Financial leverage should be used under the following circumstances:

  1. Low Interest Rates: When interest rates are low, it can be fairly cheap for companies to borrow money rather than using their own cash or equity to finance investments. This, in turn, can increase the return on equity for stockholders (and prevent further dilution).
  2. Stable Cash Flows: Companies with stable and predictable cash flows are better positioned to handle the regular interest payments that come with debt. These companies can use leverage to invest in new projects without risking their operational stability.
  3. Growth Opportunities: If a company has a high-potential investment opportunity, it might use debt to finance the investment. The expectation is that the returns from the investment will exceed the cost of the debt.
  4. Asset-Backed Financing: In situations where assets can be used as collateral, companies might opt for debt financing. This can reduce the financial risk for lenders and potentially secure more favorable loan terms for the borrower.

Debt Financing

There are times to use debt and times to use equity as a business looking for new capital. These are some of the primary benefits of debt financing:

  1. Maintain Ownership: Unlike equity financing, where shares/common stock of a company are sold to raise funds, debt financing allows the original owners to maintain full control and ownership of the business. They are obligated to repay the loan amount with interest but do not have to share profits or the business itself with lenders. If you’re anticipating outsized returns for owners, debt is definitely the preferred option.
  2. Tax Benefits: Interest expenses on debt are tax-deductible. This means the effective cost of the debt is reduced by tax savings, contributing to debt being a cheaper form of financing.
  3. Cheaper Cost of Capital: Given the low-risk nature of debt financing for lenders, the expected return from investors is typically lower on debt investments than equity investments, meaning debt is often a more fiscally friendly source of financing in the long term.
  4. Predictable Payments: Debt financing usually involves fixed interest rates and a set repayment schedule. This predictability can help businesses plan their budgets and cash flow more effectively.
  5. Building Credit: Regularly making loan payments on time can help a business build its credit rating. A good credit rating can be beneficial for securing future financing.

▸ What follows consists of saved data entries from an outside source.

Simulation summary

When rock-salt AlN co-doped with 33.3 at.% Zn and 16.7 at.% V (cation basis) (fully relaxed Al24Zn16V8N48 supercell, one special quasi-random structure) is calculated with LDA (remark: not checked against measurements), the lattice parameter a is 4.120 angstrom.
We ran GGA-PBEsol on a (110)-stacked superlattice of perovskite-structured SrTiO3 and CaHfO3 (1 and 1 cation planes in turn, stress-free, space group Ccc2, pseudocubic axes a ≤ b) (remark: not checked against measurements) and found that its lattice parameter a is 3.916 angstrom, its cell length b is 3.916 angstrom, its length of lattice vector c is 4.032 angstrom, its V/Z is 61.84 Å^3, its average bond angle at anions shared by neighboring octahedra is 153.6 deg and its largest absolute difference between a cell angle and 90° is 0.1 deg.
When wurtzite ZnO with 8.33% of the anions replaced by Se (fully relaxed Zn48O44Se4 supercell) is calculated with r2SCAN+rVV10 (remark: not checked against measurements), the lattice parameter a is 3.282 angstrom and the unit-cell dimension along the c axis is 5.298 angstrom.
We ran r²SCAN on vacancy-compensated Hf-doped zinc-blende Al0.67Sc0.33N (Hf on 6.25% and vacancies on 2.08% of cation sites) (fully relaxed Al28Sc16Hf3N48 supercell, one special quasi-random structure) (remark: not checked against measurements) and found that its lattice parameter a is 4.582 angstrom.
When GaAu2Mg (space group P63/mmc) is calculated with GGA-PBEsol, the lattice parameter a is 4.3763 angstrom and the length of lattice vector c is 8.6148 angstrom. Experiment gives it a = 4.402, c = 8.54 Å (297 K, X-ray diffraction).
When perovskite SrTiO3 with 1 Hf for Ti in 8 formula units (stress-free, space group R3, pseudocubic axes a ≤ b ≤ c) is calculated with GGA-PBEsol (remark: not checked against measurements), the lattice parameter a is 3.920 angstrom, the cell length b is 3.920 angstrom, the length of lattice vector c is 3.920 angstrom, the V/Z is 60.23 Å^3, the average bond angle at anions shared by neighboring octahedra is 166.9 deg and the largest absolute difference between a cell angle and 90° is 0.1 deg.
We ran r²SCAN on SnP (space group I4mm) and found that its lattice parameter a is 3.835 angstrom and its length of lattice vector c is 6.086 angstrom. Experimentally, SnP (I4mm) has a = 3.831, c = 5.963 Å (GeP type, tetragonal, high-pressure phase quenched to ambient, powder X-ray diffraction).
When Pd5La (space group P6/mmm) is calculated with r²SCAN, the lattice parameter a is 5.347 angstrom and the length of lattice vector c is 4.467 angstrom. In experiments on Pd5La (P6/mmm), a = 5.3, c = 4.431 Å (diffraction).
When w-Al0.67Sc0.33N:Y with Y at 8.33% of cation sites ((0001) thin film under 0% biaxial strain, one quasirandom Al28Sc16Y4N48 supercell) is calculated with LDA (remark: not checked against measurements), the lattice parameter a is 3.310 angstrom and the unit-cell dimension along the c axis is 4.931 angstrom.
When rutile TiO2 with 1 Ca for Ti and 2 F for O in 8 formula units (lowest arrangement found, stress-free, space group P1, the ideal rutile cell's axes a ≤ b) is calculated with GGA-PBEsol (remark: not checked against measurements), the lattice parameter a is 4.659 angstrom, the cell length b is 4.674 angstrom, the length of lattice vector c is 3.018 angstrom, the V/Z is 32.85 Å^3 and the largest absolute difference between a cell angle and 90° is 1.0 deg.
We ran GGA-PBEsol on zinc blende Al0.67Sc0.33N with Ge on 18.8% of the cation sites and compensating vacancies on 6.25% of the cation sites (stress-free, one quasi-random Al20Sc16Ge9N48 cell) (remark: not checked against measurements) and found that its lattice parameter a is 4.552 angstrom.
When anatase TiO2 ((101) film at -3% biaxial strain, space group C2/m, the ideal anatase cell's axes) is calculated with LDA (remark: not checked against measurements), the lattice parameter a is 3.801 angstrom, the cell length b is 3.630 angstrom, the length of lattice vector c is 9.377 angstrom, the V/Z is 32.27 Å^3 and the largest absolute difference between a cell angle and 90° is 4.0 deg.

Computed values

Within r2SCAN, trigonal InGaAs2 [P3m1] (+1.6% biaxial strain in the (0001) plane) (remark: without LO-TO splitting) is found to have a highest optical phonon frequency at Γ of 256 cm^-1.
Within PBEsol, trigonal Al3P2As [P3m1] (remark: without LO-TO splitting) is found to have a highest optical phonon frequency at Γ of 434 cm^-1.
Within MACE-MPA-0 (machine-learned potential), tetragonal Pb2ZrHfO6 [P4mm] (remark: without LO-TO splitting) is found to have a highest optical phonon frequency at Γ of 736 cm^-1.
Within MACE-MPA-0 (machine-learned potential), Li2SbNbO6 [R-3] (remark: without LO-TO splitting) is found to have a highest optical phonon frequency at Γ of 802 cm^-1.
rhombohedral PbAl2ZrO6 [R32] was studied in r2SCAN (remark: without LO-TO splitting), where its highest optical phonon frequency at Γ equals 770 cm^-1.
Cu2SeTe [P-6m2] (-1.6% uniaxial strain along [0001]) was studied in PBEsol (remark: without LO-TO splitting), where its highest optical phonon frequency at Γ equals 203 cm^-1.
Within LDA, rhombohedral InGaSe2 [R3m] (-2.4% biaxial strain in the (0001) plane) (remark: without LO-TO splitting) is found to have a highest optical phonon frequency at Γ of 281 cm^-1.
Within MACE-MPA-0 (machine-learned potential), orthorhombic NbV [Cmmm] (-1.2% biaxial strain in the (010) plane) (remark: without LO-TO splitting) is found to have a highest optical phonon frequency at Γ of 201 cm^-1.
trigonal Cd5BeSe6 [P-3m1] was studied in PET-OMAD-S (machine-learned potential) (remark: without LO-TO splitting), where its highest optical phonon frequency at Γ equals 320 cm^-1.
Nb3V3SnGe [Pmm2] was studied in PET-OMat-S (machine-learned potential) (remark: without LO-TO splitting), where its highest optical phonon frequency at Γ equals 249 cm^-1.
Within MEAM (force field), fct FePt (+1.5% biaxial strain in the (001) plane) (remark: without LO-TO splitting) is found to have a highest optical phonon frequency at Γ of 231 cm^-1.
Within PET-MAD-S 1.6+D3(BJ) (machine-learned potential), GaAl4As5 [Imm2] (remark: without LO-TO splitting) is found to have a highest optical phonon frequency at Γ of 377 cm^-1.
rhombohedral CsLiClI [R3m] was studied in PBE (remark: without LO-TO splitting), where its highest optical phonon frequency at Γ equals 217 cm^-1.
Within SCAN, cubic AlN [Fm-3m] (remark: without LO-TO splitting) is found to have a highest optical phonon frequency at Γ of 471 cm^-1. Experimentally, AlN (F-43m) has a highest zone-centre phonon of 646 cm⁻¹ (film, infrared spectroscopic ellipsometry).
Within MACE-MPA-0+D3(BJ) (machine-learned potential), orthorhombic CsNbO3 [Amm2] (remark: without LO-TO splitting) is found to have a highest optical phonon frequency at Γ of 826 cm^-1.
hexagonal BN [P-6m2] (+1% biaxial strain in the (0001) plane) was studied in GFN1-xTB (tight binding) (remark: without LO-TO splitting), where its highest optical phonon frequency at Γ equals 1196 cm^-1. As measured, unstrained BN (hexagonal, AA' stacking, P63/mmc) has a highest zone-centre phonon of 1367 cm⁻¹ (infrared spectroscopy).
Within PET-OMat-S (machine-learned potential), orthorhombic GeSi3O8 [Immm] (+3% biaxial strain in the (010) plane, other dimensions held) (remark: without LO-TO splitting) is found to have a highest optical phonon frequency at Γ of 812 cm^-1.
Within LDA, rhombohedral Ba2PCl [R-3m] (remark: without LO-TO splitting) is found to have a highest optical phonon frequency at Γ of 224 cm^-1.
Within r2SCAN, AlB2-type ZrB2 [P6/mmm] (+3.6% uniaxial strain along [11-20]) (remark: without LO-TO splitting) is found to have a highest optical phonon frequency at Γ of 766 cm^-1.
TaMo [Cmmm] was studied in r2SCAN (remark: without LO-TO splitting), where its highest optical phonon frequency at Γ equals 217 cm^-1.
cubic InS [Fm-3m] was studied in PET-OMat-S (machine-learned potential) (remark: without LO-TO splitting), where its highest optical phonon frequency at Γ equals 113 cm^-1. As measured, InS (Pnnm) has a highest zone-centre phonon of 317.6 cm⁻¹ (single crystal, 300 K, Raman scattering).
Within PET-OMat-S (machine-learned potential), trigonal RhNi2Fe3 [P3m1] (remark: without LO-TO splitting) is found to have a highest optical phonon frequency at Γ of 266 cm^-1.
Within r2SCAN, NiSi [Pmmn] (remark: without LO-TO splitting) is found to have a highest optical phonon frequency at Γ of 421 cm^-1. When NiSi (Pnma) is measured, the highest zone-centre phonon is 398 cm⁻¹ (film, Raman scattering at room temperature).
Within MACE-MPA-0 (machine-learned potential), 2H delafossite CuGaO2 (remark: without LO-TO splitting) is found to have a highest optical phonon frequency at Γ of 663 cm^-1. Experimentally, CuGaO2 (rhombohedral delafossite, R-3m) has a highest zone-centre phonon of 729 cm⁻¹ (Raman spectroscopy).
A sheet of GeSe (+0.5% biaxial strain in its plane) was studied in PBEsol (remark: without LO-TO splitting), where its highest optical phonon frequency at Γ equals 239 cm^-1.
rhombohedral Zr4HfO10 [R-3m] was studied in SevenNet-l3i5 (machine-learned potential) (remark: without LO-TO splitting), where its highest optical phonon frequency at Γ equals 608 cm^-1.
cubic WS3 [Pm-3m] (-1.2% biaxial strain in the (111) plane) was studied in PBEsol (remark: without LO-TO splitting), where its highest optical phonon frequency at Γ equals 400 cm^-1.
wurtzite MgS (+1.6% biaxial strain in the (0001) plane) was studied in PBEsol (remark: without LO-TO splitting), where its highest optical phonon frequency at Γ equals 331 cm^-1. Experiment gives unstrained MgS (Fm-3m) a highest zone-centre phonon of 240 cm⁻¹ (infrared spectroscopy).
Within MACE-MPA-0 (machine-learned potential), rhombohedral In4AlAs5 [R3m] (remark: without LO-TO splitting) is found to have a highest optical phonon frequency at Γ of 328 cm^-1.
cubic Cs4SeS4 [P-43m] was studied in PBEsol+D3(BJ) (remark: without LO-TO splitting), where its highest optical phonon frequency at Γ equals 288 cm^-1.
monoclinic HfNb3Si3Ge [Pm] was studied in MACE-MPA-0 (machine-learned potential) (remark: without LO-TO splitting), where its highest optical phonon frequency at Γ equals 398 cm^-1.
PtPdRu2Si4 [Pm] was studied in MACE-MPA-0 (machine-learned potential) (remark: without LO-TO splitting), where its highest optical phonon frequency at Γ equals 375 cm^-1.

However, debt financing naturally comes with its own drawbacks:

  1. Repayment Obligation: Regardless of how well the business is doing, the loan and interest must be repaid. This can put a strain on the business, particularly if it is not generating enough cash flow. There are options, though. You can look into revenue-based financing if you’re interested in debt payments that scale up or down depending on your monthly earnings.
  2. Risk of Over-leveraging: While debt can boost returns, it can also amplify losses. If a business takes on too much debt, resulting in a high leverage ratio, then is unable to meet its repayment obligations, it could face financial distress or even bankruptcy.
  3. Collateral: Loans often require collateral. If the business fails to repay the loan, the lender may seize the collateral, which could be critical assets of the business.

Equity Financing

Equity financing, which involves selling a portion of your business to investors in exchange for capital, has several advantages:

  1. No Repayment Obligation: Unlike debt financing, equity financing does not require regular repayments. This can be particularly beneficial for startups and other businesses that may not have steady cash flows in their early stages.
  2. Access to Expertise and Networks: Equity investors often bring more than just money. They can also offer valuable industry expertise, strategic guidance, and connections that can help the business grow.
  3. Risk Sharing: Because equity investors become part-owners of the business, they share in the risks of the business. If the business does not perform well, the investors bear a part of the loss.
  4. Long-Term Growth Capital: Equity financing can provide a substantial amount of capital for businesses looking to invest in long-term growth. Since there's no obligation to repay investors in the short term, businesses can focus on using the funds to expand.

However, equity financing also has its drawbacks:

  1. Dilution of Ownership: By selling a portion of the business to investors, the original owners will have their ownership stake diluted. This means they may have less control over the business.
  2. Finding Investors: It can be a long, difficult road to get investors, taking up a lot of your time and energy. While there are a number of tips to make it easier, it’s never going to be easy.
  3. Dividend Expectations: While not a fixed obligation like debt repayments, equity investors sometimes expect to receive dividends as a return on their investment. These dividends typically come at a higher cost than the interest payments on debt financing, which can be a drain on the company's cash resources.
  4. Exit Strategy: Equity investors typically look for an exit strategy where they can sell their shares for a profit. This could end up creating pressure to do a public offering or a sale of the company, which may not align with the original owners' plans for the business.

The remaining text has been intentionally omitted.